_Work item_
All of the lines below should be output exactly as shown.

----

When the aqueous cleavage of the Si-N bond of Si(NHSiH3)2(OH)-NHSiH3 (a cluster model of silicon nitride) by NH2OH (by its O) (with 3 extra explicit water molecules and 1 M etchant, via an associative route) is calculated with r2SCAN-D4/SMD//B3LYP-D4 (remark: this method missed its lab check), the complexation free energy at 25 °C (reactant complex minus separated reactants) is 12.8 kJ mol⁻¹, the Gibbs free energy change at 25 °C from the separated reactants to transition state 1 (Si-O bond-forming step) is 51.0 kJ mol⁻¹, the relative Gibbs energy of intermediate 1 (adduct, 25 °C, separated reactants = 0) is 50.7 kJ mol⁻¹, the Gibbs free energy of the second transition state (H transfer) relative to the separated reactants at 25 °C is 52.2 kJ mol⁻¹, the relative Gibbs energy of the adduct INT2 (25 °C, separated reactants as zero) is 28.7 kJ mol⁻¹ and the Gibbs energy ΔG at 25 °C of the third intermediate (an adduct) referenced to infinitely separated reactants is 28.8 kJ mol⁻¹.
We ran DFT (r2SCAN) on S at the Σ7 (321)[-111] symmetric tilt grain boundary in fcc Cu (substituting for Cu 1.1 Å from the boundary plane, one solute atom per 0.96 nm²) (remark: this method missed its lab check) and found that its solute binding energy relative to a substitutional site in bulk Cu, negative if bound is -0.74 eV.
When a N–H defect pair (N$_{\mathrm{O}}$–H$_{\mathrm{i}}$) in monoclinic HfO$_2$ (O site in a shell of 3 Hf, mean radius 2.08 Å, charge states +3 and +2 with net moments of 1 μB and 0 μB respectively, the +2 state being metastable) is calculated with hybrid DFT (HSE06) (remark: one charge is never the lowest (negative U); it has rearranged away from the named sites; the pair isn't bound at some charges; such barriers missed their lab check, and real ones can be far lower), the Marcus barrier for electron capture in charge state +3 is 0.84 eV.
We ran r2SCAN+rVV10 on r2SCAN geometries on an extra Ga atom in organosilicate glass (SiCOH) with one methyl group to each Si (average of the lowest-energy sites of the cells) (remark: not checked against measurements; the glass is a bond-switching model) and found that its (0/+) CTL above the VBM is 3.90 eV.
When chlorine interstitial (Cl_i) in a-InGaZnO$_4$ quenched at a rate of 3 K/ps (at a site where it relaxes in charge state -1 to a chloride ion with one Cl–Ga bond of 2.56 Å and two Cl–Zn bonds of 2.78 and 2.79 Å, Fermi level at the CBM, relative to ½Cl$_2$) is calculated with hybrid DFT (HSE06) (remark: a learned potential made the glass; not checked against measurements; one site in one model), the energy required to form the defect in charge state -1 is -0.63 eV.
We ran HISS on substitutional N at the O site in a-InGaZnO with In:Ga:Zn = 2:1:1 (remark: a learned potential made the glass; not checked against measurements, and a related check on crystals missed; a single hole may be bound too weakly) and found that its standard deviation over sites of the effective correlation energy U is 0.77 eV.
## SrV4O10 (P-1), Pd substituting for V (site 2 of 4), 1 in 8
HSE06 results
calculated energy gap between occupied and unoccupied states: 1.767 eV
net spin magnetization integrated over the cell: 3 μ_B
maximum local spin moment: 0.761 μ_B

## Ba2OHI (C2/m), (100) surface, 12.2 Å film
MACE-MPA-0 (machine-learned potential) results
specific surface energy: 0.30 J m-2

Computed values

When tetragonal Sr2CuInO3S (P4/nmm, tetragonal) (+1.6% biaxial strain in the (001) plane) is calculated with HSE06 hybrid DFT, the calculated E_g (direct) is 1.943 eV, the strain energy is 4.697 meV atom⁻¹ and the ⟨σ_∥⟩ (tension positive) is 2.823 GPa. Experimentally, unstrained Sr2CuInO3S (P4/nmm) has a band gap of 2.29 eV (powder, diffuse reflectance).
We ran PBEsol+U on orthorhombic TiSiO4 (Pnc2, orthorhombic) and found that its calculated E_g (direct) is 3.044 eV.
We ran HSE06 hybrid DFT on monoclinic SrInClBr2 (P21/m, monoclinic) and found that its calculated E_g (direct) is 3.730 eV.
We ran HSE06 hybrid DFT on Ga5P4Sb (Cm) and found that its calculated E_g (direct) is 1.570 eV.
We ran HSE12 on ScAsO4 (P21/c) and found that its calculated E_g (direct) is 4.328 eV.
When RbYS2 (P63/mmc) (+2.25% biaxial strain in the (10-10) plane, other dimensions held) is calculated with DFT (PBEsol), the calculated E_g (direct) is 2.878 eV.
We ran BLYP on tetragonal B5N2P2As (I-4m2, tetragonal) and found that its calculated E_g (direct) is 0.659 eV.
When orthorhombic CdSO4 (Cmcm, orthorhombic) (on the lattice of MgSO4) is calculated with HSE06 hybrid DFT, the calculated E_g (direct) is 6.477 eV.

----

_Answer section_
When the aqueous cleavage of the Si-N bond of Si(NHSiH3)2(OH)-NHSiH3 (a cluster model of silicon nitride) by NH2OH (by its O) (with 3 extra explicit water molecules and 1 M etchant, via an associative route) is calculated with r2SCAN-D4/SMD//B3LYP-D4 (remark: this method missed its lab check), the complexation free energy at 25 °C (reactant complex minus separated reactants) is 12.8 kJ mol⁻¹, the Gibbs free energy change at 25 °C from the separated reactants to transition state 1 (Si-O bond-forming step) is 51.0 kJ mol⁻¹, the relative Gibbs energy of intermediate 1 (adduct, 25 °C, separated reactants = 0) is 50.7 kJ mol⁻¹, the Gibbs free energy of the second transition state (H transfer) relative to the separated reactants at 25 °C is 52.2 kJ mol⁻¹, the relative Gibbs energy of the adduct INT2 (25 °C, separated reactants as zero) is 28.7 kJ mol⁻¹ and the Gibbs energy ΔG at 25 °C of the third intermediate (an adduct) referenced to infinitely separated reactants is 28.8 kJ mol⁻¹.
We ran DFT (r2SCAN) on S at the Σ7 (321)[-111] symmetric tilt grain boundary in fcc Cu (substituting for Cu 1.1 Å from the boundary plane, one solute atom per 0.96 nm²) (remark: this method missed its lab check) and found that its solute binding energy relative to a substitutional site in bulk Cu, negative if bound is -0.74 eV.
When a N–H defect pair (N$_{\mathrm{O}}$–H$_{\mathrm{i}}$) in monoclinic HfO$_2$ (O site in a shell of 3 Hf, mean radius 2.08 Å, charge states +3 and +2 with net moments of 1 μB and 0 μB respectively, the +2 state being metastable) is calculated with hybrid DFT (HSE06) (remark: one charge is never the lowest (negative U); it has rearranged away from the named sites; the pair isn't bound at some charges; such barriers missed their lab check, and real ones can be far lower), the Marcus barrier for electron capture in charge state +3 is 0.84 eV.
We ran r2SCAN+rVV10 on r2SCAN geometries on an extra Ga atom in organosilicate glass (SiCOH) with one methyl group to each Si (average of the lowest-energy sites of the cells) (remark: not checked against measurements; the glass is a bond-switching model) and found that its (0/+) CTL above the VBM is 3.90 eV.
When chlorine interstitial (Cl_i) in a-InGaZnO$_4$ quenched at a rate of 3 K/ps (at a site where it relaxes in charge state -1 to a chloride ion with one Cl–Ga bond of 2.56 Å and two Cl–Zn bonds of 2.78 and 2.79 Å, Fermi level at the CBM, relative to ½Cl$_2$) is calculated with hybrid DFT (HSE06) (remark: a learned potential made the glass; not checked against measurements; one site in one model), the energy required to form the defect in charge state -1 is -0.63 eV.
We ran HISS on substitutional N at the O site in a-InGaZnO with In:Ga:Zn = 2:1:1 (remark: a learned potential made the glass; not checked against measurements, and a related check on crystals missed; a single hole may be bound too weakly) and found that its standard deviation over sites of the effective correlation energy U is 0.77 eV.
## SrV4O10 (P-1), Pd substituting for V (site 2 of 4), 1 in 8
HSE06 results
calculated energy gap between occupied and unoccupied states: 1.767 eV
net spin magnetization integrated over the cell: 3 μ_B
maximum local spin moment: 0.761 μ_B

## Ba2OHI (C2/m), (100) surface, 12.2 Å film
MACE-MPA-0 (machine-learned potential) results
specific surface energy: 0.30 J m-2

Computed values

When tetragonal Sr2CuInO3S (P4/nmm, tetragonal) (+1.6% biaxial strain in the (001) plane) is calculated with HSE06 hybrid DFT, the calculated E_g (direct) is 1.943 eV, the strain energy is 4.697 meV atom⁻¹ and the ⟨σ_∥⟩ (tension positive) is 2.823 GPa. Experimentally, unstrained Sr2CuInO3S (P4/nmm) has a band gap of 2.29 eV (powder, diffuse reflectance).
We ran PBEsol+U on orthorhombic TiSiO4 (Pnc2, orthorhombic) and found that its calculated E_g (direct) is 3.044 eV.
We ran HSE06 hybrid DFT on monoclinic SrInClBr2 (P21/m, monoclinic) and found that its calculated E_g (direct) is 3.730 eV.
We ran HSE06 hybrid DFT on Ga5P4Sb (Cm) and found that its calculated E_g (direct) is 1.570 eV.
We ran HSE12 on ScAsO4 (P21/c) and found that its calculated E_g (direct) is 4.328 eV.
When RbYS2 (P63/mmc) (+2.25% biaxial strain in the (10-10) plane, other dimensions held) is calculated with DFT (PBEsol), the calculated E_g (direct) is 2.878 eV.
We ran BLYP on tetragonal B5N2P2As (I-4m2, tetragonal) and found that its calculated E_g (direct) is 0.659 eV.
When orthorhombic CdSO4 (Cmcm, orthorhombic) (on the lattice of MgSO4) is calculated with HSE06 hybrid DFT, the calculated E_g (direct) is 6.477 eV.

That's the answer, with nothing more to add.